19 November 2019
In other words, the US government is ramping up debt but the corporate sector, at least those parts selling consumer content and luxury goods, is doing just fine. Guess where Bernie Sanders or Elisabeth Warren will be looking for funds if one of them makes it to the White House. Overall, the staggering debt pile is the most worrying bit. If it wasn’t for quantitative easing, there would most likely be less enthusiasm for bonds and equities. From 2016 until today, the US debt balance has grown from around USD 300 billion to USD 1,000 billion. You have to go back all the way to 2008 and 2009 to see such a steep budget deficit.
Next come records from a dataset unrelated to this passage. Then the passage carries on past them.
Relaxed surfaces of Ta3GeC (Cmcm)

Miller indices refer to the conventional cell with roughly a = 3.3 Å, b = 10.5 Å, c = 8.3 Å. A slab's termination, or an adsorbate's site, needn't be the most stable one. Unless it was free, the lattice is the bulk crystal's, which may come from another functional.

A (130) slab (8 C, 8 Ge and 24 Ta atoms), relaxed in RPBE:
40
Lattice="7.3365 0 0 0 8.3642 0 0 0 23.3342" pbc="T T F"
Ge 2.061 6.273 7.3
C 5.051 0.044 7.931
Ge 0.809 2.091 7.897
C 5.051 4.138 7.931
Ta 7.178 4.669 7.925
Ta 4.688 6.273 7.906
Ta 7.178 7.878 7.925
Ta 2.952 0.484 8.345
Ta 2.952 3.698 8.345
Ta 5.519 2.091 8.454
Ge 7.069 6.273 9.918
Ta 2.384 6.273 10.076
Ta 4.951 4.632 10.286
Ta 4.951 7.915 10.286
C 2.776 0.003 10.488
C 2.776 4.179 10.488
Ta 0.624 0.45 10.628
Ta 0.624 3.732 10.628
Ta 3.24 2.091 10.855
Ge 5.899 2.091 10.992
Ge 4.717 6.273 12.342
Ta 0.04 6.273 12.479
Ta 2.655 4.632 12.706
Ta 2.655 7.915 12.706
C 0.503 4.185 12.846
C 0.503 8.361 12.846
Ta 5.665 0.449 13.048
Ta 5.665 3.733 13.048
Ta 0.896 2.091 13.258
Ge 3.547 2.091 13.416
Ta 5.097 6.273 14.88
Ta 0.328 4.666 14.99
Ta 0.328 7.88 14.99
Ta 3.438 0.487 15.409
Ta 5.928 2.091 15.428
Ta 3.438 3.696 15.409
C 5.565 4.226 15.403
Ge 2.471 6.273 15.437
C 5.565 8.32 15.403
Ge 1.218 2.091 16.035

A (130) slab with H added as an adsorbate (8 C, 8 Ge, 1 H and 24 Ta atoms), relaxed in RPBE with the first 20 atoms held:
41
Lattice="7.3365 0 0 0 8.3642 0 0 0 23.3342" pbc="T T F"
Ge 2.061 6.273 6.05
Ge 0.809 2.091 6.647
C 5.051 0.044 6.681
C 5.051 4.138 6.681
Ta 7.178 4.669 6.675
Ta 4.688 6.273 6.656
Ta 7.178 7.878 6.675
Ta 2.952 0.484 7.095
Ta 2.952 3.698 7.095
Ta 5.519 2.091 7.204
Ge 7.069 6.273 8.668
Ta 2.384 6.273 8.826
Ta 4.951 4.632 9.036
Ta 4.951 7.915 9.036
C 2.776 0.003 9.238
C 2.776 4.179 9.238
Ta 0.624 0.45 9.378
Ta 0.624 3.732 9.378
Ta 3.24 2.091 9.605
Ge 5.899 2.091 9.742
Ge 4.718 6.273 11.09
Ta 0.04 6.273 11.226
Ta 2.651 4.63 11.457
Ta 2.651 7.916 11.457
C 0.496 4.187 11.595
C 0.496 8.36 11.595
Ta 5.657 0.456 11.806
Ta 5.657 3.726 11.806
Ta 0.881 2.091 11.993
Ge 3.531 2.091 12.169
Ta 5.092 6.273 13.621
Ta 0.33 4.657 13.739
Ta 0.33 7.89 13.739
C 5.576 4.236 14.15
Ge 2.463 6.273 14.146
C 5.576 8.31 14.15
Ta 3.44 0.457 14.171
Ta 5.939 2.091 14.209
Ta 3.44 3.725 14.171
Ge 1.191 2.091 14.775
H 4.155 2.091 15.112

A (130) slab with H added as an adsorbate (8 C, 8 Ge, 1 H and 24 Ta atoms), relaxed in RPBE with the first 20 atoms held:
41
Lattice="7.3365 0 0 0 8.3642 0 0 0 23.3342" pbc="T T F"
Ge 2.061 6.273 6.05
Ge 0.809 2.091 6.647
C 5.051 0.044 6.681
C 5.051 4.138 6.681
Ta 7.178 4.669 6.675
Ta 4.688 6.273 6.656
Ta 7.178 7.878 6.675
Ta 2.952 0.484 7.095
Ta 2.952 3.698 7.095
Ta 5.519 2.091 7.204
Ge 7.069 6.273 8.668
Ta 2.384 6.273 8.826
Ta 4.951 4.632 9.036
Ta 4.951 7.915 9.036
C 2.776 0.003 9.238
C 2.776 4.179 9.238
Ta 0.624 0.45 9.378
Ta 0.624 3.732 9.378
Ta 3.24 2.091 9.605
Ge 5.899 2.091 9.742
Ge 4.722 6.273 11.108
Ta 0.042 6.273 11.23
Ta 2.651 4.629 11.457
Ta 2.651 7.917 11.457
C 0.503 4.192 11.611
C 0.503 8.355 11.611
Ta 5.671 0.45 11.796
Ta 5.671 3.732 11.796
Ta 0.895 2.091 12.001
Ge 3.543 2.091 12.157
Ta 5.117 6.273 13.651
Ta 0.33 4.673 13.76
Ta 0.33 7.874 13.76
Ta 3.426 0.477 14.143
Ta 3.426 3.705 14.143
C 5.534 4.184 14.124
C 5.534 8.362 14.124
Ta 5.949 2.091 14.187
Ge 2.496 6.273 14.176
H 6.901 6.273 14.649
Ge 1.219 2.091 14.79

In those days, the Great Financial Crisis was at the origin of the huge deficit, today it’s President Trump.
How much leeway is there for infrastructure works unless higher taxes are applied elsewhere? And if Trump gets re-elected, what margin is there left for additional fiscal largesse? Right now, such worries seem to be far away. There is a sense of optimism that in the short term economic momentum can and will rebound. And when you compare the PMI new orders component to the inventory ratio, most likely PMIs have room to move higher in the next few months. Hence, market fear has decreased, and with it the appetite for gold which, by the way, has seen the biggest weekly outflow since December 2016. In the past three weeks, flows have also been returning to equity. There is much more potential if huge past bond inflows revert and go into equity.
Optimism is growing, but has not hit maximum, let alone exuberance. Before you know it, Disney’s market cap could trump the entire market of, say, a country like Belgium. There’s only 20% to go for Disney. Call it the power of the mouse.